### Exercise objective
Using the firewall side quest text, what are the answers to these?
(a) How many simple steps are said to be listed in the instructions?
(b) Which port is the default for Elasticsearch?
(c) What does UFW need to be configured to allow once it has been enabled?

### Page extract
.....

Side Quest: Firewalls?

I’m sure you’re reading this and thinking…if he’s really a Cyber Security expert, why on earth is there a question mark next to Firewalls. I’m sitting here and thinking…why did I do that? Well I think it’s a fun way to express how this felt as it was the first “Side Quest” in this series of quests. We’ve all been there, you’re following instructions whether it’s IKEA furniture or setting up an Elastic Cluster…there’s only 6 simple steps listed but you realize along the way that maybe you forgot to get a screw driver (step 3.1: find the right screwdriver) or you can’t find that one screw (step 4.6: don’t strip the screw). While initialing setting up the Elastic Cluster, I had a bunch of these and it makes the adventure even more…adventurous. I went into it thinking I would just:

As simple as apt-get install elastic, right? Well yeah, there’s elasticsearch, kibana, logstash…clearly there’s multiple components but why can’t it just be like “install here” and go. This is where Firewalls come in?

After installing Elasticsearch for the first time, I realized I couldn’t access it running on the localhost. After some quick googling (and some common sense), I realized that port 9200 was probably blocked as it’s the default port for Elasticsearch and my localhost (default port) was fine but when I tried hitting the specific port, it returned an error. My first thought was to check the default settings for networking at GCP and…..it looks fine:

Firewall #1 checked…no dice. What’s next? Well we can check the Uncomplicated Firewall (UFW). It wasn’t enabled (duh) so I quickly enabled it so I have more control at the VM level rather than relying on GCP networking and allowed all traffic to port 9200. Still no dice…and now that I’ve enabled UFW, I need to configure it to allow SSH…great, more bloat.

.....

### Information shown
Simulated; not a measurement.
{"formula": "Co9S8", "space_group": "Fm-3m", "property": "Raman spectrum", "method": {"name": "harmonic modes at Γ, from force constants by displacements in r²SCAN", "program": "The DFT code, with our own scripts for the modes and their symmetries", "known_error": "In our tests on 8 metals, half of 23 measured Raman lines were met within 2.1%, but three were 13 to 15% off."}, "notes": ["Only a few kinds of bond are examined in naming a mode's motion, so it may also stretch others.", "The lines' areas aren't calculated.", "The magnetic order has less symmetry than the atoms, and the modes are averaged over its domains, so any splitting that it causes is left out.", "Scattering by magnons is left out.", "The k-points can move a metal's low modes far: in our tests a denser mesh raised one by half in one metal, and made a large imaginary one real in another.", "The remaining notes are on the crystal's structure and ground state.", "r²SCAN puts the magnetic metals Cr, Fe and Co too low in energy beside many of their compounds, so this crystal's energy above the hull may be too high."], "caution": "Some of these results are doubtful; see the notes after them.", "values": {"lines_allowed_by_symmetry": 8, "strongest_line_cm-1": null, "strongest_line_percent_of_area": null, "strongest_line_efficiency_1e-9_per_cm_per_sr": null, "total_efficiency_1e-9_per_cm_per_sr": null, "lines": [{"frequency_cm-1": 152, "symmetry": "T2g", "kinetic_energy_and_motion": "Co 68%, S 32%"}, {"frequency_cm-1": 222, "symmetry": "Eg", "kinetic_energy_and_motion": "Co 64%, S 36%"}, {"frequency_cm-1": 262, "symmetry": "T2g", "kinetic_energy_and_motion": "Co 92%"}, {"frequency_cm-1": 299, "symmetry": "A1g", "kinetic_energy_and_motion": "Co 97%"}, {"frequency_cm-1": 355, "symmetry": "T2g", "kinetic_energy_and_motion": "S 92%; stretches Co–S"}, {"frequency_cm-1": 407, "symmetry": "Eg", "kinetic_energy_and_motion": "S 64%, Co 36%; stretches Co–S"}, {"frequency_cm-1": 427, "symmetry": "T2g", "kinetic_energy_and_motion": "S 68%, Co 32%; stretches Co–S"}, {"frequency_cm-1": 436, "symmetry": "A1g", "kinetic_energy_and_motion": "S 97%; stretches Co–S"}], "optical_modes_by_where_symmetry_allows_them": {"Raman": "2A1g + 2Eg + 4T2g", "infrared": "5T1u", "neither Raman nor infrared": "A2u + Eu + 2T1g + 2T2u"}}, "structure": {"cell": {"a": 9.724}, "sites": [["Co", "4a", 0, 0, 0], ["Co", "32f", 0.3738, 0.3738, 0.3738], ["S", "8c", 0.25, 0.25, 0.25], ["S", "24e", 0.2387, 0, 0]], "relaxed_in": "r²SCAN", "starting_structure": "a measured one from the Crystallography Open Database"}, "ground_state": {"method": "r²SCAN", "program": "dft", "energy_above_hull_meV_per_atom": 50, "magnetic_order": "antiferromagnetic", "kind_of_order_is_decided_in_this_method": false}, "notes_on_the_results": {"notes": ["In r²SCAN the crystal has no gap, so any laser would be in resonance.", "Its harmonic spectrum, by frozen waves, isn't settled, since shifts of the atoms by about 0.003 Å changed the energy or the moments by more than harmonic forces allow. So its stability isn't known, and the same may have spoilt the numbers here.", "The remaining notes are on the crystal's structure and ground state.", "Its volume ends 6% smaller than in the measured structure from which it began, which is beyond the usual error.", "An atom of Co has a shortest bond of 2.32 Å, against 2.48 in the starting structure. So it may have ended in a lower spin state than the real crystal's, and then the structure, moments and gap aren't the real one's.", "Learned potentials relaxed some other structures of this formula and put them higher, and DFT didn't calculate them, so one may still be lower.", "The magnetic order is undecided, since the lowest states are too close to rank with confidence. DFT often gives a metal weak moments that the real one lacks, so this one's may not be real."]}, "run_times": {"this_property": ["r²SCAN finite-difference Γ-point phonons with their ground state (17 atoms, 7×7×7 k-mesh, spin-polarised): 1.7 h on 16 vCPUs (AMD EPYC)."]}}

.....

### Solution to this task
(a) 6
(b) Port 9200
(c) SSH